What to produce: Looking at the entries, say how many lines contain the string "imaginary". Offer nothing besides the number.

Stored data entries:
· · · · · · ·

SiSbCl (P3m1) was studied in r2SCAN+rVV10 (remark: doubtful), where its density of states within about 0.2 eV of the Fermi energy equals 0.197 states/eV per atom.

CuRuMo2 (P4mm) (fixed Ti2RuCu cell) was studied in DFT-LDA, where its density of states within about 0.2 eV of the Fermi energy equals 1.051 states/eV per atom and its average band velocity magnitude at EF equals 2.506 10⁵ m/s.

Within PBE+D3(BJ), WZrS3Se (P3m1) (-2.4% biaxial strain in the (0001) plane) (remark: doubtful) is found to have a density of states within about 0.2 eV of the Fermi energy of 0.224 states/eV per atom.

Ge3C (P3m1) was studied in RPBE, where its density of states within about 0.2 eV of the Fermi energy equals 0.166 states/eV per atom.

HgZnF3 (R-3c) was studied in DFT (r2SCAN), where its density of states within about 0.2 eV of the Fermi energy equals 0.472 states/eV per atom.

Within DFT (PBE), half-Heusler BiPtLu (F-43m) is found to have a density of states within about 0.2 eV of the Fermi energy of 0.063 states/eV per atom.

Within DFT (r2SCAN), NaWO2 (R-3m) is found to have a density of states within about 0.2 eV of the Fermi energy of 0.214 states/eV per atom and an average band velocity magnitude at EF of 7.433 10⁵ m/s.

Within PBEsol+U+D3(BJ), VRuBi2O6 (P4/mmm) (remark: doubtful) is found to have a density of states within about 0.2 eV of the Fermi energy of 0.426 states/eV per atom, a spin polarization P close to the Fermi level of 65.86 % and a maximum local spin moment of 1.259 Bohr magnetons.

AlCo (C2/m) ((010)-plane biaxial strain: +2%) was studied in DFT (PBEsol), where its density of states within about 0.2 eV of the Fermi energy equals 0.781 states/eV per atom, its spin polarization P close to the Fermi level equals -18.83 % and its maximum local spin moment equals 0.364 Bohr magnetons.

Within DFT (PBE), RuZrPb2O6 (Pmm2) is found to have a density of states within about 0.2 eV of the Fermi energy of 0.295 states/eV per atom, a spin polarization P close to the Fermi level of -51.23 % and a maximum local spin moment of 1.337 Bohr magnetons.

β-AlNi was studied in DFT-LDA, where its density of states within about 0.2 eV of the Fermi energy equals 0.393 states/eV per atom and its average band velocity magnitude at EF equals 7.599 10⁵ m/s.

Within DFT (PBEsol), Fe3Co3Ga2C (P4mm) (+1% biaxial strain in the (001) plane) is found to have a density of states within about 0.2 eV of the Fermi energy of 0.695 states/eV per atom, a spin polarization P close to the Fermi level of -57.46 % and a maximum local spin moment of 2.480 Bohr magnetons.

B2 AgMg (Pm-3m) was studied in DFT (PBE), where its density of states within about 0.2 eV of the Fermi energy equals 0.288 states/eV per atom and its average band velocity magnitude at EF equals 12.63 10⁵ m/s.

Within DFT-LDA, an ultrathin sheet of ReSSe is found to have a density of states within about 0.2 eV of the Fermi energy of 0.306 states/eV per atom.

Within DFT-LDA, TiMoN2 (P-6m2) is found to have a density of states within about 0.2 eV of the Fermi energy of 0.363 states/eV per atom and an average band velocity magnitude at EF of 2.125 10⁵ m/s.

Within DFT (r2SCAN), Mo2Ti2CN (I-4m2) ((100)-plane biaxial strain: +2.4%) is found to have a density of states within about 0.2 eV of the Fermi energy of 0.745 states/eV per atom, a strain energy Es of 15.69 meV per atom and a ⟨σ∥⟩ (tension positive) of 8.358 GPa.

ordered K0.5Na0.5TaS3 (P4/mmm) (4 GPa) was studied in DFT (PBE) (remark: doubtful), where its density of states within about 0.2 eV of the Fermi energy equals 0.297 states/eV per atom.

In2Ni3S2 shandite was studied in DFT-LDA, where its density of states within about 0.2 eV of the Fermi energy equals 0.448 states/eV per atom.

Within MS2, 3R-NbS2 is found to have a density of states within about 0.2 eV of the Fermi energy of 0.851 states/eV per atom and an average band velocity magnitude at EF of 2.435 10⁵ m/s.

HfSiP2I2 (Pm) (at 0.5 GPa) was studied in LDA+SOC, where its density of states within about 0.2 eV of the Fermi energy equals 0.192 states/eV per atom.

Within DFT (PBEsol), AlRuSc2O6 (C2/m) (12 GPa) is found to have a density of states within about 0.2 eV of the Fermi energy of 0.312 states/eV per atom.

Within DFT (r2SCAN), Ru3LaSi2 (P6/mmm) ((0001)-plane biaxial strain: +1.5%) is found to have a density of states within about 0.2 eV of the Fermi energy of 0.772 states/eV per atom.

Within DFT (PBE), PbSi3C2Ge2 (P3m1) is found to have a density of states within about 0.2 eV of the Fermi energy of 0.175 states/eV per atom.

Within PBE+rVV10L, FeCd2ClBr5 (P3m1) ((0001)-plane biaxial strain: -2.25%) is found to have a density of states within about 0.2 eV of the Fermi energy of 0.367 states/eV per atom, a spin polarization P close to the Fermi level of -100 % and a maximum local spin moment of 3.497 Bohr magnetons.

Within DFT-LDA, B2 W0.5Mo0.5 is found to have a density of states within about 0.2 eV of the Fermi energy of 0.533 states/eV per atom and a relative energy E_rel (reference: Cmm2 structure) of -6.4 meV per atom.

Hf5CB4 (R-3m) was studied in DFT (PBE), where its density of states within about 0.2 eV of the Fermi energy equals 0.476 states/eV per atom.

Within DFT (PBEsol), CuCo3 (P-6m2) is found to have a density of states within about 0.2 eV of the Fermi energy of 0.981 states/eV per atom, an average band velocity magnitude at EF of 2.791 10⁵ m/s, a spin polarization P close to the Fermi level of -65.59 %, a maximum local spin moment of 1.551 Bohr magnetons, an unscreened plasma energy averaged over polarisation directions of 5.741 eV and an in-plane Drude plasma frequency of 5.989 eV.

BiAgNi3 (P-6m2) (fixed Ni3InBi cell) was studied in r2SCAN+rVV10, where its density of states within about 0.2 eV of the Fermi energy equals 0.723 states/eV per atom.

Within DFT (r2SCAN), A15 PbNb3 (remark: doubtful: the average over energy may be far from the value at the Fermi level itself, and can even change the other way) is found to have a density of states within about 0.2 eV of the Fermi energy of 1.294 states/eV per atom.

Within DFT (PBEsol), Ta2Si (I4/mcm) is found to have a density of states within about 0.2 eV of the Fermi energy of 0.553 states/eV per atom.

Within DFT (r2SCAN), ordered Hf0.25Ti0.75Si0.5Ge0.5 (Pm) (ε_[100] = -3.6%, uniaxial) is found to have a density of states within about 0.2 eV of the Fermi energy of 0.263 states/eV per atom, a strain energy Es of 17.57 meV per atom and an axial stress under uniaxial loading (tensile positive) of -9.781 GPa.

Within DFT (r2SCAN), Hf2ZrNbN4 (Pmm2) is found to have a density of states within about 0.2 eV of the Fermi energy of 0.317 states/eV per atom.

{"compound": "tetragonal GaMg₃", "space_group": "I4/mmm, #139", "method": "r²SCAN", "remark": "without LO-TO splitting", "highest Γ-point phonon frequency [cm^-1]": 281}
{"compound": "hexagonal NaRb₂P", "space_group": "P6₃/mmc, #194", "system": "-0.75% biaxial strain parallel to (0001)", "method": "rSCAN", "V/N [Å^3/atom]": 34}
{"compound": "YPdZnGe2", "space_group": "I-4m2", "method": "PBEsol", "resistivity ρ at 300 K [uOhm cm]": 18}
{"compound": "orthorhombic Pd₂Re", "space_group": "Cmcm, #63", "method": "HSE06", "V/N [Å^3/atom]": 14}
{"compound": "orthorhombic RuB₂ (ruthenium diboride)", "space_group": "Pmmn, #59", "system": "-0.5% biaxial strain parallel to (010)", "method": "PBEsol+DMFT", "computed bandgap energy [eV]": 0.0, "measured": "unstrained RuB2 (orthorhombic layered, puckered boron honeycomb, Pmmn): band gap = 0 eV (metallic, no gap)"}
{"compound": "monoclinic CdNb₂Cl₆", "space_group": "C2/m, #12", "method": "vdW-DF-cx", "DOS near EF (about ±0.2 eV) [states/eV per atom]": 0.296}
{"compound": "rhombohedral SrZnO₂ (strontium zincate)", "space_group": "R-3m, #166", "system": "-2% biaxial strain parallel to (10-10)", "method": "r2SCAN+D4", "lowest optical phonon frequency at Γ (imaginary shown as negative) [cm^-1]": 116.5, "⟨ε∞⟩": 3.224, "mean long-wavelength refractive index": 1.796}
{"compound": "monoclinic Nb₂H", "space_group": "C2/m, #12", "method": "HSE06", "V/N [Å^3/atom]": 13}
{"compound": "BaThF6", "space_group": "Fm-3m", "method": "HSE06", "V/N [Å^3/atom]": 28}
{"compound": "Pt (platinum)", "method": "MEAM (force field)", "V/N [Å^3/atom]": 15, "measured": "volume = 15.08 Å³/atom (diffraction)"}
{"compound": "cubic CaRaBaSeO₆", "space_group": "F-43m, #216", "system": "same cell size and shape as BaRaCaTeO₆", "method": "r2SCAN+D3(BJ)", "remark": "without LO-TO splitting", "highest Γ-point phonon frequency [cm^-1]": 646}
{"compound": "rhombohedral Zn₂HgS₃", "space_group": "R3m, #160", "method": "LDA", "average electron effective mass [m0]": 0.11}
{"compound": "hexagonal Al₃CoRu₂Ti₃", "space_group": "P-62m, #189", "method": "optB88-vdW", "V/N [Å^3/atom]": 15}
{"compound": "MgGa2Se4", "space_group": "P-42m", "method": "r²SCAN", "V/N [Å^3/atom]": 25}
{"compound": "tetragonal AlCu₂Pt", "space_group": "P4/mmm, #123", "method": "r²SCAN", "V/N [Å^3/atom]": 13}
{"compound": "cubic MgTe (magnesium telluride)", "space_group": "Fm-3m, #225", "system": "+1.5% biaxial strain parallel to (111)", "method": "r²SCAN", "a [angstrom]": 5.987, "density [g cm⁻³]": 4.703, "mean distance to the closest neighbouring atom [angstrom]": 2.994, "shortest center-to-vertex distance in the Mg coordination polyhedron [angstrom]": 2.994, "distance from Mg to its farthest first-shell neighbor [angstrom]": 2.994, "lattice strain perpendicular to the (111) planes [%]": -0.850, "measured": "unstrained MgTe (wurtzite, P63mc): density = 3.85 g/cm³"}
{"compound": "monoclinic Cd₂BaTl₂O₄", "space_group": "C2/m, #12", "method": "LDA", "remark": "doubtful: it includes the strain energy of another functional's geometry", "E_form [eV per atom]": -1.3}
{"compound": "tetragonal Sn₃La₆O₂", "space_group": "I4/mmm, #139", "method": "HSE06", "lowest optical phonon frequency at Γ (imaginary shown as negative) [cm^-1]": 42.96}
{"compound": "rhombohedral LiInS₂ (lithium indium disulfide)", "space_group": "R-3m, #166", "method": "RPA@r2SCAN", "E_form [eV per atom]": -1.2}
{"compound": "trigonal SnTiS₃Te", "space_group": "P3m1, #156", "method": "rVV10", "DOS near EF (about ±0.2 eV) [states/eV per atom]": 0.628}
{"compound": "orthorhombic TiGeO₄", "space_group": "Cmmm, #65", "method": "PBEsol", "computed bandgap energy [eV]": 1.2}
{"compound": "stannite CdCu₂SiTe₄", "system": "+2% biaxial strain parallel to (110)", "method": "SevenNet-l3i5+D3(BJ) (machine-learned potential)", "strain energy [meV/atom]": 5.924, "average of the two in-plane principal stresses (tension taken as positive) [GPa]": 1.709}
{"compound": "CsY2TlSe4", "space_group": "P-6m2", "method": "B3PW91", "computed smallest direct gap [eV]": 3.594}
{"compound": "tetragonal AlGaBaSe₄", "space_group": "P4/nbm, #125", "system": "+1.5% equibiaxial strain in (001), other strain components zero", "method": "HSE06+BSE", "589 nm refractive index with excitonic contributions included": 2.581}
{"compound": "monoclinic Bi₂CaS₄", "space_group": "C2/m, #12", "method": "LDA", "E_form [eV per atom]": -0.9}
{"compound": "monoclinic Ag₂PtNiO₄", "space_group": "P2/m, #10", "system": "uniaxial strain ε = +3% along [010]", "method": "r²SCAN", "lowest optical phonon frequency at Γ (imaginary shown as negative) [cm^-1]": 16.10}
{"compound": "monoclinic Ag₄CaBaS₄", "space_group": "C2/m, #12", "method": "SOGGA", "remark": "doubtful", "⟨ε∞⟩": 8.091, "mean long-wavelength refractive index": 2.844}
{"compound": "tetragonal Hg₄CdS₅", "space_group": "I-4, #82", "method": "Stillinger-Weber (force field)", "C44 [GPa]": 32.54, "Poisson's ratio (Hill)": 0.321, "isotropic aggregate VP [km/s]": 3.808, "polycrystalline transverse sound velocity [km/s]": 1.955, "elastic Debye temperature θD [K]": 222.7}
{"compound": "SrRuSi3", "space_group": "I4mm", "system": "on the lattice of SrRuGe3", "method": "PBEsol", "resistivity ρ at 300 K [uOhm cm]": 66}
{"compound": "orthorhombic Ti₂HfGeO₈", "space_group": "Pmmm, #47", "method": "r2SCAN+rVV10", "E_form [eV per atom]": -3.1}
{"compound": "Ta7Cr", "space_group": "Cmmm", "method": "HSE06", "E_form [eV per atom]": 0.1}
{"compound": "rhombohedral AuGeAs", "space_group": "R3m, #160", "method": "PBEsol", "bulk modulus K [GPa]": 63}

· · · · · · ·

Written answer: 3